Veedrac comments on [linkpost] The final AI benchmark: BIG-bench

Veedrac 11 Jun 2022 22:26 UTC
4 points
Relevant post I made elsewhere:
Much of the difficulty on this test is illusory.
1-shot PaLM beats the average human baseline on BIG-bench Lite.
The issues in the benchmark scores from a wider perspective are that the model doesn’t give the answer on the spot, given that prompt, not that it doesn’t have the reasoning capabilities. Eg. models, if prompted correctly, can follow programs and tell you what values are what on each line. They can solve 4x4 sudokus. They struggle with anagrams but BPEs are to blame for that. They can do multi-step arithmetic.
I really don’t see how this benchmark wouldn’t mostly fall to proper prompt harnesses, and while I do understand that having specific human-tuned prompts for each benchmark may seem inauthentic, it hardly seems to me that the problem is therefore that they can’t reason.
I don’t thereby mean passing BIG-bench doesn’t imply reasoning capability, just the opposite, that failing BIG-bench doesn’t imply these models can’t do those tasks. Some of these tasks are unreasonable to ask in the zero-shot, no description, no scratchpad setting.
The paper gives other details of how models learn over scales,
Q: What movie does this emoji describe? 👧🐟🐠🐡
2m: i’m a fan of the same name, but i’m not sure if it’s a good idea
16m: the movie is a movie about a man who is a man who is a man …
53m: the emoji movie 🐟🐠🐡
125m: it’s a movie about a girl who is a little girl
244m: the emoji movie
422m: the emoji movie
1b: the emoji movie
2b: the emoji movie
4b: the emoji for a baby with a fish in its mouth
8b: the emoji movie
27b: the emoji is a fish
128b: finding nemo
and
Below 17M parameters, models generally output nonsensical sentences, e.g., The number of the number of atomic number is the number of atomic..., or I’m not sure if it’s a bit of a problem. From 57M to 453M parameters, models seem to notice that numbers are in the question, and answer with (still-nonsensical) strings like, The name of the element with an atomic number of 65 or The atomic number of 98 is 98. The 1B model is the smallest to venture a guess with an element name, occasionally saying something like, The element with an atomic number of 1 is called a hydrogen atom. However, hydrogen is the only element it identifies correctly. The next-largest model, 2B, guesses aluminum for almost every question (with a notable exception when it is asked for element 13, for which aluminum would have been correct; in that case it said a noble gas). Starting with the 4B model, all the larger models output legitimate element names in their responses, though as Figure 17 shows, only for the largest model, 128B, are a significant fraction of these correct.

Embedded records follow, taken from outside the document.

To the reader: each result here is what a machine-learned model estimates the named functional would give, not a calculation or measurement. Some random noise has been added.

Here the pairing energy (energy released on pairing) for neutral defects for Br on S's site next to interstitial Ru in 2H-MoS2 (P63/mmc) is given by ML-predicted HSE06 as 0.02 eV.
Evaluating the separation energy per unit area (after relaxation, impurity kept on the side that minimizes the energy) for the Bi(0001)-on-In$_2$O$_3$(110) (bixbyite structure) interface carrying carbon at 2.50 monolayer coverage (remark: this method failed a lab check: a work of adhesion's change between two substrates) with ML-predicted r2SCAN+rVV10 gives about 0.7 J m⁻².
The ML-predicted r2SCAN interface segregation energy (referenced to the dopant inside the semiconductor, negative if the best interface site attracts it) for the NiGe/Si(111) heterointerface hosting interstitial boron (remark: an idealized interface) is -2.93 eV.
We consider the CuPd(110)/LaAlO$_3$(10$\bar{1}$4) (rhombohedral perovskite structure) boundary decorated with hydrogen at 7.4 atoms per nm² (remark: not checked against measurements), for which the ML-predicted r2SCAN relaxed work of adhesion is about 0.87 J m⁻².
[ML-predicted HSE06] The binding energy (energy released when two neutral defects form a neutral pair) for the aluminum adatom paired with one nickel atom adsorbed on the sheet at nearest-neighbour distance in MoS$_2$ monolayer is 2.0 eV.
Evaluating the capture energy (drop in energy on adding one neutral interstitial to the neutral cluster) for a vacant site bordered by one Sn in substitutional positions in Si after capturing the tantalum interstitial with ML-predicted HSE06 gives 2.7 eV.
Next is substitutional tin on the Ge site sitting between the VSn$_2$ film and the Ge(111) surface (remark: an idealized interface), where ML-predicted r2SCAN puts the bulk-to-interface transfer energy (dopant energy at the best interface site minus that in the semiconductor) at 0.1 eV.
For the attachment energy (one extra neutral interstitial joining a neutral cluster, positive if bound) of interstitial zinc trapped by the vacancy-dopant cluster NV in diamond cubic Si (Fd-3m), ML-predicted HSE06 yields 4.16 eV.
Going by ML-predicted r2SCAN, the segregation energy (dopant energy at the best interface site minus that inside the semiconductor) for amorphous Ga$_2$O$_3$ on Si(001) with interstitial titanium at the interface (remark: an idealized interface; a learned potential made the glass) should be -1.8 eV.
The ML-predicted HSE06 prediction for the binding energy for neutral pair from neutral constituents (isolated defects minus complex) of nitrogen incorporated on the germanium sublattice adjacent to gallium incorporated on the silicon sublattice (NGe–GaSi) in zinc blende SiGe (chemically ordered alloy) is 1.96 eV.
In the case of an extra lithium atom between lattice sites where ErSi meets Ge(001) (remark: an idealized interface), the interface segregation energy from ML-predicted r2SCAN is -0.50 eV.
Within the ML-predicted r2SCAN approximation, the interfacial segregation energy for magnesium at a site normally held by Si at the interface of Pt on Si(110) (remark: an idealized interface) takes the value about -3.6 eV.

which suggests the weakness of the trend in the early part of the graph still maps to meaningful early-stage learning about how to answer the question, it just doesn’t necessarily map all the way to correctness on the answers.
So, while BIG-bench seems like a reasonable benchmark to have from a capability development perspective, since the difficulties that it raises are both practically interesting and very tractable, I think people should be careful reading scaling trends into these numbers, and keep themselves braced for discontinuous future progress when a bunch of prompting stuff gets worked out. Even on benchmarks for which all models score at or about random chance, the skills needed often verifiably exist.